Task to carry out —
Locate the lines of the listing below that hold "magnetons", then copy each of them.

Exercise inputs —
Calculated properties

* YAsV2O8 [I-4m2]: LDA (remark: without LO-TO splitting) maximum zone-center phonon frequency (no LO-TO splitting) 940 cm-1
* ordered In0.25Ga0.5Al0.25As [Amm2]: r2SCAN wavenumber of the lowest-lying optical phonon at the Brillouin zone centre (negative if imaginary) 50.95 cm-1, isotropic average of the lattice thermal conductivity tensor at 300 K 22.55 W/m-K, direction-averaged lattice contribution to the thermal conductivity at 300 K with every element isotopically pure 22.76 W/m-K
* Ir2PdAl3 [P4/mmm]: PET-OMat-S (machine-learned potential) E_form -0.91 eV/atom
* Ba2SrWO6 [Fm-3m], at the lattice parameters of Ba2CaWO6: optB88-vdW computed E_g (direct) 2.886 eV
* AgZnInS3 [Cm]: PET-OMat-S (machine-learned potential) compression modulus 56 GPa
* NbMoN2 [Pnnm]: optB88-vdW D(E) averaged from about 0.2 eV below to about 0.2 eV above E_F 0.450 states/eV per atom
* Ta3W2Co [P4/mmm]: HSE06 average volume per atom 15.9 A^3/atom
* Cu3Al3Se4S2 [Cm]: SevenNet-0 (machine-learned potential) compression modulus 62 GPa
* Co2NbSi3 [P-4m2]: HSE06 elastic stiffness c33 337.2 GPa, elastic stiffness c44 92.64 GPa, Poisson's ratio (Hill) 0.305, polycrystalline longitudinal sound velocity 7.273 km/s, shear sound speed (polycrystalline) 3.850 km/s, elastic Debye temperature θ_D 535.9 K
* ordered Zn0.75Hg0.25S0.75Se0.25 [Pm]: r2SCAN electron effective mass 0.14 m_0
* Ta6Cr2MoCo3 [Immm]: r2SCAN D(E) averaged from about 0.4 eV below to about 0.4 eV above E_F 0.553 states/eV per atom, spin polarisation in the vicinity of the Fermi level 43.50 %, maximum local spin moment 1.415 Bohr magnetons
* NaMgLaAg [F-43m], at the lattice parameters of CaMgLaAg: PBEsol D(E) averaged from about 0.2 eV below to about 0.2 eV above E_F 0.981 states/eV per atom, average band velocity magnitude at E_F 3.151 10⁵ m/s, direction-averaged ω_p 3.729 eV, ⟨ρλ⟩ (orientational average) 13.45 10⁻¹⁶ Ω m²
* monocalcium aluminate [P2_1/m]: HSE06 computed E_gap 6.91 eV
* K2AuCoO4 [Pm]: PBEsol net magnetization 0.00 μ_B/atom
* Rb2TeS2F4 [C2/m]: r²SCAN+D4 E_form -1.84 eV/atom
* V3Zn6Al2Ga [C2/m], -0.75% biaxial strain in the (001) plane: PET-OMat-S (machine-learned potential) average volume per atom 14.0 A^3/atom
* Ba2RuAlO6 [Fm-3m], sheared by +1.5% between the [110] and [001] axes: SevenNet-l3i5 (machine-learned potential) (remark: not the ground state; without LO-TO splitting) maximum zone-center phonon frequency (no LO-TO splitting) 681 cm-1
* ordered CaCuSi0.5Ge0.5 [P-6m2]: PBEsol average volume per atom 19.6 A^3/atom
* MgLaMn2Al [I-4m2]: PET-OMat-S (machine-learned potential) (remark: doubtful: it relaxed to a cell whose proportions differ from the given one's by over 8%) G_Hill 26.76 GPa, E_VRH 68.92 GPa, elastic stiffness c11 81.26 GPa, elastic stiffness c12 46.83 GPa, elastic stiffness c13 37.33 GPa, elastic stiffness c33 82.71 GPa
* KMgN3O6 [R3]: PBEsol E_form -0.98 eV/atom
* Ba2V3O9 [P2_1]: r²SCAN+rVV10 average volume per atom 14.5 A^3/atom; vs experimental value: volume = 14.70 Å³/atom (diffraction)
* TiHfCN [P4mm]: MACE-MPA-0 (machine-learned potential) compression modulus 268 GPa
* ordered Hf0.75Zr0.25Se2 [P2/m]: r2SCAN average volume per atom 25.3 A^3/atom
* Pd7Co [Fm-3m]: PBEsol D(E) averaged from about 0.2 eV below to about 0.2 eV above E_F 1.606 states/eV per atom, spin polarisation in the vicinity of the Fermi level -48.50 %, G_Hill 71.67 GPa, E_VRH 192.5 GPa, elastic stiffness c11 261.2 GPa, elastic stiffness c12 175.5 GPa
* ordered Li3Sb0.5As0.5 [P4/nmm], 2:2 superlattice: N12-SX computed E_gap 1.15 eV
* CaZn3SeTe3 [R3m], -1.6% (0001) biaxial strain: HSE06 computed E_g (direct) 2.267 eV
* Y2TeSeH2 [P-6m2]: PET-OMat-S (machine-learned potential) wavenumber of the lowest-lying optical phonon at the Brillouin zone centre (negative if imaginary) 117.3 cm-1
* NaCa2PO [P4/mmm]: r²SCAN+D3(BJ) average volume per atom 18.5 A^3/atom
* Ti4AuIn3 [P4/mmm]: PBEsol (remark: doubtful) EPC constant λ 0.350
* MgMnPt4Au2N2 [I4/mmm], at the lattice parameters of MgMnNi4Au2N2: r2SCAN D(E) averaged from about 0.2 eV below to about 0.2 eV above E_F 0.317 states/eV per atom, spin polarisation in the vicinity of the Fermi level -7.97 %, maximum local spin moment 3.045 Bohr magnetons
* Li2Al2SeTe3 [C2]: PBEsol direction-averaged optical dielectric constant 6.087, isotropically averaged refractive index n(λ → ∞) 2.467
* CuBOSe [Cc], at 6 gigapascals: PBEsol+U average volume per atom 12.0 A^3/atom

Solved problem —
* Ta6Cr2MoCo3 [Immm]: r2SCAN D(E) averaged from about 0.4 eV below to about 0.4 eV above E_F 0.553 states/eV per atom, spin polarisation in the vicinity of the Fermi level 43.50 %, maximum local spin moment 1.415 Bohr magnetons
* MgMnPt4Au2N2 [I4/mmm], at the lattice parameters of MgMnNi4Au2N2: r2SCAN D(E) averaged from about 0.2 eV below to about 0.2 eV above E_F 0.317 states/eV per atom, spin polarisation in the vicinity of the Fermi level -7.97 %, maximum local spin moment 3.045 Bohr magnetons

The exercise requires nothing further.